During that growth period, it was also challenging to figure out clear ownership over the architecture. But there’s another thing that happened somewhere around the same time and helped us with that. We took the initiative of rewriting our frontend app from Angular.js to Vue.js. That took us almost half a year but after it was done, we also had clear ownership over our frontend application. You are maybe wondering why the rewrite helped us, but you need to understand that a lot of parts of our application were written more than ~4 years ago, and most (95%) of current engineers were not even here back then. Therefore, people changed, knowledge was lost, and we needed to build it back again.
LeanIX SMP is structured as a monorepo, although there are multiple domains like private API, public API, back office API, Frontend, processors, connectors, etc. Some domains are completely owned by a single team, while some are owned by multiple teams.
Due to that, it was also meaningful to split those domains by creating multiple projects within Sentry. With this in place, we were able to find a driver for each project, while also reducing the noise in each of those projects.
Driver, in this case, is someone that keeps an eye on a specific Sentry project, creates, delegates and sometimes even tackles and investigates tasks. For a driver, it is also desirable to have enough context to understand issues quickly, to be able to find out the owners, or even to find the right solutions, all depending on the priorities. The driver shouldn’t tackle everything on their own, but rather properly delegate the tasks. After all, everyone working on the project is responsible for its success.
After having the ownership in place, the method you’ll take is completely up to you. In our case, each project has its monitoring Slack channel where Sentry is reporting each time an issue occurs. The channel tends to be reviewed by everyone working on the project, but the fallback is always to the driver mentioned above.
For this to work as intended, we are using those two integrations:
- Sentry + Slack, to receive all the alerts directly in Slack
- Sentry + Jira, to quickly create tasks from Sentry issues
The one that’s first to examine the issue will place an 👀 emoji to it and afterward either ✅ or Jira emoji, depending if the issue was immediately resolved or there was a Jira ticket was created. Sometimes, the driver will not have enough context, so maybe the whole Slack thread will be delegated to the team that knows more about it and can examine it. Therefore, keep the process as straightforward as possible and use common sense when you need to involve multiple people/teams.
We believe the issues should be examined as soon as possible, while the actual tackling plan can be prolonged based on the issue's priority. Therefore, a Slack channel for each project should be kept an eye on, which is truly important because we are deploying 10+ times a day, and each release can bring new surprises. Usually, errors pop out quickly after the release, and ideally, the team responsible for the release should also observe the app's behaviour closely.
Many times, we had examples where a single customer would experience an error that was recently introduced. Sometimes those customers would also report an issue, but since we had Sentry in place, we would already be tackling it and by the time there would be a support ticket, we would already have a fix in place. By quickly examining and fixing the issue, we could deploy it before other customers would even experience it.
A good Sentry process can greatly improve the efficiency of your error-tracking process.
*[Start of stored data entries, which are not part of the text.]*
DFT results

- W₂Se₃Te, two-dimensional structure: HSE06@PBE calculated direct band gap 1.888 eV
- rhombohedral In₂Ga₂P₃As in No. 160: GGA-PBEsol cell length a 4.033 Å, unit-cell parameter c 39.80 Å, mass per unit volume 4.771 g/cm³, average nearest-neighbor distance 2.436 Å, shortest As nearest-neighbour distance 2.437 Å, longest center-to-vertex distance in the As coordination polyhedron 2.554 Å
- tetragonal PbAl₂HfO₆ in No. 123: WC (remark: doubtful: it includes the strain energy of another functional's geometry) ΔH_f -2.55 eV/atom
- tetragonal AuInO₂ in No. 99: PBE+D3 density of states N(E) averaged over approximately E_F ± 0.2 eV 0.601 states/eV per atom, average Fermi velocity 2.245 10⁵ m/s
- rhombohedral Hf₅B₄N in No. 166: MACE-MPA-0 (machine-learned potential) ΔH_f -0.72 eV/atom
- tetragonal LiVF₄ in No. 109, (100) plane strained biaxially by +3.6%, remaining dimensions unchanged: GGA-PBEsol maximum local spin moment 1.503 Bohr magnetons, strain energy per atom 12.05 meV per atom, average in-plane normal stress (+ tensile, − compressive) 4.590 GPa
- monoclinic ScVCl₈ in No. 3, lattice fixed to that of ScNbCl₈: GGA-PBE calculated direct band gap 0.504 eV
- GaTe (gallium telluride), two-dimensional structure: GGA-PBE calculated direct band gap 1.677 eV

Ba2Cd3Bi4 [Cmce] by r2SCAN+rVV10 -> crystallographic density D$_x$ 8.49 g/cc, formation energy ΔE$_{cp}$ relative to the most competing phases -1 meV atom⁻¹, cohesive energy E$_c$ 2.67 eV/atom, density of states at the Fermi energy 0.32 per eV per atom
Ca$_3$Cu$_2$Zn$_3$ [Cmcm] by DFT-r2SCAN -> mean atomic volume 21.0 Å3/atom
Be$_2$MnPt (1 1 1) [Fm$\bar{3}$m] by DFT-r2SCAN -> WF 3.91 eV
AlB2-type CaGa2 [P6/mmm] by DFT-r2SCAN -> mean atomic volume 22.8 Å3/atom
ordered Hg$_{0.5}$Zn$_{0.5}$Te [P$\bar{4}$m2] by DFT-r2SCAN -> particle elongation (Gibbs–Wulff construction) 1, flatness of the Wulff construction 1.17, area fraction of the dominant facet family in the Wulff shape 53 %, ⟨γ⟩_Wulff 0.22 J m-2, energy of formation for a particle 5 nanometres in size -0.315 eV/atom, Wulff shape sphericity Ψ 0.93
Ba$_8$O$_{48}$SiSr$_8$Ti$_{15}$ [I4mm] by r2SCANh -> theoretical fundamental gap including spin–orbit effects 3.08 eV, crystallographic density D$_x$ 5.63 g/cc, formation energy ΔE$_{cp}$ relative to the most competing phases 24 meV atom⁻¹
BiIn$_2$Se [I4$_1$/amd], neutral indium vacancy defect (Vac$_\text{In}$) by r2SCAN+rVV10 -> vacancy-induced change in total magnetic moment 0.00 μ_B
ordered Ga$_{0.5}$Al$_{0.5}$As$_{0.5}$P$_{0.5}$ [I2$_1$2$_1$2$_1$] by DFT-HSE06 -> theoretical direct gap E$_g$^dir 2.20 eV, theoretical fundamental gap including spin–orbit effects 2.07 eV
Ga7AlSb8 [F-43m] by DFT-HSE06 -> theoretical fundamental gap including spin–orbit effects 0.60 eV, crystallographic density D$_x$ 5.34 g/cc, formation energy ΔE$_{cp}$ relative to the most competing phases 2 meV atom⁻¹
As$_4$BaCo$_4$La [P4/mmm] by DFT-r2SCAN -> mean atomic volume 18.6 Å3/atom
Y24Cu7MoO48 [P1] by r2SCAN+U (remark: the magnetic order is undecided) -> largest local moment 0.92 μ_B, net magnetization 0.03 T, magnetic energy difference ΔE = E$_{other}$ − E$_{FM}$ (lowest-energy other order) 0.0 meV per magnetic atom
Pt5AuS8 [F-43m] by DFT-r2SCAN -> mean atomic volume 18.5 Å3/atom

Simulation summary

CoGaSe3 (C2/m, monoclinic); r2SCAN+rVV10; ρ 6.18 g/cm^3; decomposition energy (negative if stable) 105 meV atom⁻¹; energy of cohesion 3.64 eV per atom; electronic DOS g(EF) 0.15 per eV per atom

- ScHf2Si2 (scandium hafnium silicide) [P4/mbm]: DFT (r2SCAN) mean imaginary part of the interband dielectric function from 800 to 2500 nm 31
| crystal | space group | method | magnetic moment [μB/atom] |
|---|---|---|---|
| HfCaO3 | Cmcm | PBE | 0.00 |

DFT results

Formula  Space group  System  Theory  Remark  Activation energy for Ir-vacancy-mediated diffusion at equilibrium under Ir-rich conditions, referenced to the most stable site [eV]  Equilibrium Ea for Ir-vacancy-assisted diffusion from the ground-state site, O-rich [eV]
tetragonal IrO2  #136  Al impurity, chemical-potential range limited by precipitation of the pure elements or by vacancies forming spontaneously, without other compounds as competing phases  optB86b-vdW on r2SCAN geometries  the same calculation in r2SCAN missed its lab check  7.60  4.76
First-principles data

[r2SCAN+rVV10] Bi5SbSe4Te5 (P3m1, trigonal): calculated widest gap in the density of states around E_F = 0.555 eV, calculated electronic gap between occupied and empty levels = 0.555 eV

By establishing clear ownership, setting up alerts, prioritizing errors, using Sentry's context information, integrating with other tools, regularly reviewing and cleaning up errors, and tracking error resolution progress, you can ensure that your team can quickly and effectively resolve software bugs and issues. Implementing these best practices will help you get the most out of Sentry, streamline your error-tracking process, and make customers happy.